How to complete this task:
In the comment on free interaction below, which two creatures are named as the kind of thing you fear in Bracket 2?

[Selected passage Boundary: Start]

Unless I misspoke without noticing I didn't say you don't want free interaction in Brackets 4 and 5 anywhere. My whole point was that you don't CARE about them in Brackets 1 and 2, that's a very different point. Similarly, I don't care that people play free interaction in Bracket 4 and 5, and I don't think people need or want hints to do so from the people managing the format. I think it's an equally valid point that "free interaction is associated with Bracket 5 in particular because it's conspicuously bad in lower Brackets". FoW and similar suffer from costing you cards (which are more precious in lower power metas), while Fierce and similar aren't very relevant because they don't interact on the right axis for those metas, because they're limited to non-Creature spells. It's INCREDIBLY bad form to ban or restrict cards that aren't even seeing play in a format/Bracket. This is why Trinisphere was taken off the GC list. For a great example of a card that's not a GC but meets the same standard as Fierce (is incredibly in high power and terrible at low) is Rule of Law; Rule of Law is a MUCH stronger stax effect in Bracket 5 than just about anything else, almost no decks can win around a Rule, other than decks built around it. Nobody wants Rule to be a GC because it's silly, but you don't live in fear of a Fierce in Bracket 2, you fear something like Bane of Progress or Blightsteel Colossus, some big honking creature that wrecks stuff.

[Selected passage Boundary: End]
[Supplied records Boundary: Start]

- Ca<sub>2</sub>O in R-3m, rhombohedral, at the lattice parameters of Ca<sub>2</sub>N: LDA in-plane ρλ product 19.51 10⁻¹⁶ Ω m², out-of-plane (c-axis) ρλ product 58.55 10⁻¹⁶ Ω m²
- BaTiO3 in Amm2: HSE03 calculated E<sub>gap</sub> 3.3 eV; vs lab value: BaTiO3 (P4mm): band gap 3.3 eV (n-type)
- AlTa in Cmmm, orthorhombic: PBE bulk modulus K 157 GPa
- Ge<sub>4</sub>SSe<sub>2</sub>Te in Pm, monoclinic, -2% (001) biaxial strain: LDA (remark: doubtful: the gap is so narrow that the bands may be inverted) conduction-band effective mass 0.23 m₀
- MoWTe<sub>4</sub>, freestanding sheet, isotropic in-plane strain of -0.8%: PET-OMat-S (machine-learned potential) (remark: without LO-TO splitting) top zone-centre optical mode 282 1/cm
- GaAl2N3 in P3m1, +1% biaxial strain in the (0001) plane: PET-OMAD-S (machine-learned potential) volume 11 Å^3/atom
- Ta<sub>3</sub>MnLi<sub>2</sub>O<sub>8</sub> in R3m, rhombohedral: PBE (remark: doubtful: it includes the strain energy of another functional's geometry) E<sub>f</sub> -2.3 eV per atom
- SnNbSr<sub>2</sub>O<sub>6</sub> in P4/mmm, tetragonal: PBE E<sub>f</sub> -2.5 eV per atom
- GeSi<sub>2</sub>O<sub>6</sub> in C2, monoclinic: LDA volume 13 Å^3/atom
- MoNbS<sub>4</sub> in R3m, rhombohedral, +0.8% [1-100] uniaxial strain: PBE+D3(BJ) volume 18 Å^3/atom
- perovskite potassium trifluoromagnesate: HSE06 calculated E<sub>gap</sub> 9.6 eV
- IrHfCaSrO<sub>6</sub> in I-4, tetragonal, under uniaxial strain of +2.25% in the [100] direction, other dimensions fixed: PBEsol net magnetic moment μ 0.1 μB/atom
- ordered InSe0.125S0.125Te0.75 in Cmm2, #35, +3% uniaxial strain parallel to [010]: r2SCAN calculated E<sub>gap</sub> 0.3 eV
- A15 Ti3Ir in Pm-3n, -1% biaxial strain in the (111) plane: PBE density of electronic states g(E) within roughly 0.2 eV on either side of the Fermi level 1.314 states/eV per atom, strain-induced change in total energy -0.779 meV atom⁻¹, average in-plane normal stress (+ tensile, − compressive) -0.404 GPa
- In2GaAlN4 in Cm: PBEsol (remark: without LO-TO splitting) top zone-centre optical mode 685 1/cm
- ZnLaPO in P4/nmm, tetragonal, -1% (100) biaxial strain: PBE c lattice constant 8.862 Å, calculated density 5.783 g/cm^3, mean nearest-neighbor separation 2.419 Å, shortest O nearest-neighbour distance 2.360 Å, longest O–X distance (X = first-shell neighbor) 2.377 Å, (100) out-of-plane strain 0.496 %; vs lab value: unstrained ZnLaPO (P4/nmm): a = 4.04, c = 8.91 Å
- ZrHfC<sub>2</sub> in R-3m, rhombohedral: PBEsol volume 12 Å^3/atom
- PSe in P-3m1, trigonal, +1.5% [11-20] uniaxial strain: PET-OMat-S+D3(BJ) (machine-learned potential) strain-induced change in total energy 0.742 meV atom⁻¹, uniaxial tensile stress (negative in compression) 0.863 GPa
- GaSe (gallium monoselenide) in C2/m, monoclinic: GW (G0W0 from PBE) calculated E<sub>gap</sub> 1.6 eV; vs lab value: GaSe (phase not stated): band gap 2.13 eV (0 K)
- tetragonal PbTiO3 in P4mm, -2% biaxial strain in the (110) plane: PBE (remark: doubtful: it relaxed to a cell whose proportions differ from the given one's by over 8%) hole effective mass (harmonic mean over directions) 0.516 m₀, strain-induced change in total energy 6.035 meV atom⁻¹, average in-plane normal stress (+ tensile, − compressive) -3.551 GPa
- PtZrS<sub>4</sub> in P2/m, monoclinic, -3% [010] uniaxial strain: PBE+D3(BJ) volume 19 Å^3/atom
- SnSiO<sub>4</sub> in Cmmm, orthorhombic, +3% (001) biaxial strain: PBEsol min. optical phonon freq. at Γ (imag. as negative) 151.5 1/cm, average electronic part of the relative permittivity 4.226, isotropically averaged refractive index n(λ → ∞) 2.056
- WTiHf<sub>2</sub>O<sub>8</sub> in Pmmm, orthorhombic: r²SCAN+rVV10 net magnetic moment μ 0.0 μB/atom
- InScN<sub>2</sub> in R-3m, rhombohedral, +1.5% [0001] uniaxial strain: PBEsol conduction-band effective mass 0.63 m₀
- rutile cobaltous fluoride: HSE06 calculated E<sub>gap</sub> 5.1 eV
- WMoInCsO<sub>8</sub> in P3m1, trigonal: HSEsol calculated E<sub>g</sub>^dir 5.693 eV
- PbLuAsI<sub>2</sub> in P-6m2, hexagonal: rVV10 calculated density 5.410 g/cm^3, mean nearest-neighbor separation 3.067 Å, unit cell dimension a 4.577 Å, c lattice constant 12.03 Å, avg. NN distance at the Lu site (3 neighbors) 2.643 Å
- W (wolfram): PBEsol (remark: doubtful) density of electronic states g(E) within roughly 0.2 eV on either side of the Fermi level 0.467 states/eV per atom
- MoNbN<sub>2</sub> in P-3m1, trigonal, -4.5% [0001] uniaxial strain: PBEsol density of electronic states g(E) within roughly 0.2 eV on either side of the Fermi level 0.381 states/eV per atom, average electron speed at the Fermi level 6.081 10⁵ m/s, strain-induced change in total energy 49.87 meV atom⁻¹, uniaxial tensile stress (negative in compression) -34.75 GPa
- HfNbO4 in I41md: PBE E<sub>f</sub> -2.9 eV per atom
- B3Al3P5As in Pmm2: PBE calculated density 2.894 g/cm^3, mean nearest-neighbor separation 2.136 Å, unit cell dimension a 3.537 Å, lattice parameter b 10.55 Å, c lattice constant 5.274 Å, avg. NN distance at the B site (4 neighbors) 2.079 Å
- Ti<sub>3</sub>GeO<sub>8</sub> in Pm, monoclinic: r2SCAN calculated E<sub>g</sub>^dir 3.634 eV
Computed values

Within PET-OMat-S (machine-learned potential), B2 TiPt (remark: without LO-TO splitting) is found to have a highest zone-center phonon of 147 cm⁻¹.
Within PBE, layered perovskite caesium antimony bromide (+2% uniaxial deformation along [1-100], cell otherwise fixed) (remark: without LO-TO splitting) is found to have a highest zone-center phonon of 197 cm⁻¹. In experiments on unstrained Cs3Sb2Br9 (layered vacancy-ordered perovskite, P-3m1), the highest zone-centre phonon is 210 cm⁻¹ (powder, 300 K, Raman spectroscopy).
CuCr4AlTe8 (copper chromium aluminum telluride) (F-43m, no. 216) (ε_[110] = -1.2%, uniaxial) was studied in PBE, where its largest spin moment on one atom equals 2.961 μB, its energy relative to the unstrained cell equals 0.675 meV/atom and its uniaxial stress, positive in tension equals -0.674 GPa.
ordered Hf0.25Zr0.75O2 (P1, no. 1) (ε_[001] = -1.5%, uniaxial) was studied in PBE, where its longest distance from Hf to its first shell of neighbours equals 2.245 Å and its mean transverse strain equals 0.328 %.
Within PBEsol, C15 ScAl2 (Fd-3m, no. 227) (remark: without LO-TO splitting) is found to have a highest zone-center phonon of 474 cm⁻¹.
strontium manganese trioxide (I4/mcm, no. 140) was studied in PBE, where its largest spin moment on one atom equals 2.222 μB. Experimentally, SrMnO3 (cubic, Pm-3m) has an ordered moment of 2.6 μB (for Mn, 77 K).
Within r2SCAN, K2Pb2PSb (P3m1, no. 156) is found to have a theoretical band gap of 0.44 eV.
Within PET-MAD-S 1.6 (machine-learned potential), ordered Sc0.8Ga0.2N (R-3m, no. 166) is found to have an elastic constant C44 of 121.3 GPa, a Poisson's ratio (Hill average) of 0.234, a longitudinal speed of sound in a polycrystal of 8.997 km/s, a transverse speed of sound in a polycrystal of 5.302 km/s and an elastic Debye temperature of 789.7 K.
Within PBEsol, anosovite-type tritantalum pentanitride is found to have a hole mass (harmonic mean over directions) of 0.534 m_e.
Within HSE06@PBE, PbZn4Se5 (lead zinc selenide) (Imm2, no. 44) is found to have a theoretical band gap of 1.60 eV.
Within AM05, InBSb2 (Cm, no. 8) is found to have a formation energy of 0.50 eV per atom.
Within r2SCAN, BeCdHgSe3 (beryllium cadmium mercury selenide) (P3m1, no. 156) is found to have a hole mass (harmonic mean over directions) of 0.203 m_e, a shear modulus (Hill average) of 17.22 GPa, a Young's modulus (Hill average) of 46.77 GPa, an elastic constant C11 of 71.51 GPa and an elastic constant C12 of 39.00 GPa.
GaAl4As5 (R3m) was studied in PBE, where its volume equals 23.6 Å³ per atom.
Cd3HgSe2Te2 (Pmm2) was studied in SCAN, where its electron effective mass equals 0.04 electron masses.
GaVC2 (gallium vanadium carbide) (P63mc, no. 186) was studied in PET-OMat-S (machine-learned potential), where its formation energy equals 0.40 eV per atom.
Within PBE0@PBE, InGaAl2O6 (R3) (+2.4% biaxial strain in the (0001) plane, other dimensions held) is found to have a theoretical smallest direct gap of 4.927 eV.
Within PET-OMAD-S (machine-learned potential), Ca2TiGeAs4 (I-4, no. 82) (remark: without LO-TO splitting) is found to have a highest zone-center phonon of 324 cm⁻¹.
Within PBEsol, BaAl2TiO6 (P4/mmm) is found to have an electron effective mass of 0.92 electron masses.
2H-copper(I) gallium oxide (+1.6% (0001) biaxial strain, out-of-plane dimension fixed) was studied in PBE, where its lowest optical phonon at the zone centre (negative if imaginary) equals 49.10 cm⁻¹.
Within r2SCAN, MgZn (R-3m) is found to have a density of states within about 0.2 eV of the Fermi level of 0.365 states/eV per atom and a mean Fermi velocity of 11.99 10⁵ m/s.
KLaAu4O8 (I-4) (+2% biaxial strain in the (001) plane) was studied in HSE06@PBE, where its theoretical smallest direct gap equals 3.328 eV.
tungsten(IV) telluride (Pmn21, no. 31) (biaxially strained by -3.6% in the (001) plane) was studied in MS2, where its density of states within about 0.4 eV of the Fermi level equals 0.240 states/eV per atom.
Pd2Ni2SiGe3 (Pm) was studied in r2SCAN, where its density of states within about 0.2 eV of the Fermi level equals 0.308 states/eV per atom.
A nanosheet of AsSbSeTe2 was studied in PBE, where its electron affinity equals 4.27 eV.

{"formula": "ZrInBi", "sg": "I4/mmm", "xc": "r2SCAN+rVV10", "permittivity at 633 nm (ε1)": 4.8, "permittivity at 633 nm (ε2)": 21}
{"formula": "BaCoIrP2", "sg": "I-4m2", "xc": "r2SCAN", "permittivity at 633 nm (ε1)": -0.08, "permittivity at 633 nm (ε2)": 12}
{"formula": "Sc4PdAg2Al", "sg": "R-3m", "xc": "r2SCAN", "permittivity at 633 nm (ε1)": -1.0, "permittivity at 633 nm (ε2)": 12}
{"formula": "Sc4AgAl3", "sg": "P4/mmm", "xc": "r2SCAN", "permittivity at 633 nm (ε1)": -3.4, "permittivity at 633 nm (ε2)": 23}
{"formula": "Y4ZrP5", "sg": "I4/mmm", "xc": "r2SCAN", "permittivity at 633 nm (ε1)": 8.1, "permittivity at 633 nm (ε2)": 11}
{"formula": "Zr4C2PS", "sg": "P-6m2", "xc": "r2SCAN", "permittivity at 633 nm (ε1)": 2.3, "permittivity at 633 nm (ε2)": 12}
{"formula": "CuAg3", "sg": "C2/m", "xc": "r2SCAN", "permittivity at 633 nm (ε1)": -15, "permittivity at 633 nm (ε2)": 2.1}
{"formula": "HfZrC", "sg": "P3m1", "xc": "r2SCAN", "permittivity at 633 nm (ε1)": 1.4, "permittivity at 633 nm (ε2)": 14}
{"formula": "Sc2Rh5AlB2", "sg": "P4/mbm", "xc": "r2SCAN", "permittivity at 633 nm (ε1)": 5.6, "permittivity at 633 nm (ε2)": 19}
{"formula": "Cu3ZnNi4O12", "sg": "Im-3", "xc": "r2SCAN+U", "permittivity at 633 nm (ε1)": 2.1, "permittivity at 633 nm (ε2)": 7.6}
{"formula": "Zr5Ga6", "sg": "Cmmm", "xc": "r2SCAN", "permittivity at 633 nm (ε1)": 2.7, "permittivity at 633 nm (ε2)": 16}
{"formula": "Hf2Rh2In", "sg": "P4/mbm", "xc": "r2SCAN", "permittivity at 633 nm (ε1)": 2.4, "permittivity at 633 nm (ε2)": 14}
{"formula": "Ca8IrGa2", "sg": "C2/m", "xc": "r2SCAN", "permittivity at 633 nm (ε1)": -4.3, "permittivity at 633 nm (ε2)": 16}
{"formula": "CaRhAu", "sg": "Imma", "xc": "r2SCAN", "permittivity at 633 nm (ε1)": -6.5, "permittivity at 633 nm (ε2)": 18}
{"formula": "W5Mo4", "sg": "C2/m", "xc": "r2SCAN", "permittivity at 633 nm (ε1)": 4.8, "permittivity at 633 nm (ε2)": 30}
{"formula": "CaZn10Al2", "sg": "Fmmm", "xc": "r2SCAN", "permittivity at 633 nm (ε1)": -22, "permittivity at 633 nm (ε2)": 40}
{"formula": "TiFeRuRh", "sg": "F-43m", "xc": "r2SCAN", "permittivity at 633 nm (ε1)": 15, "permittivity at 633 nm (ε2)": 37}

[Supplied records Boundary: End]

Solution:
Bane of Progress and Blightsteel Colossus.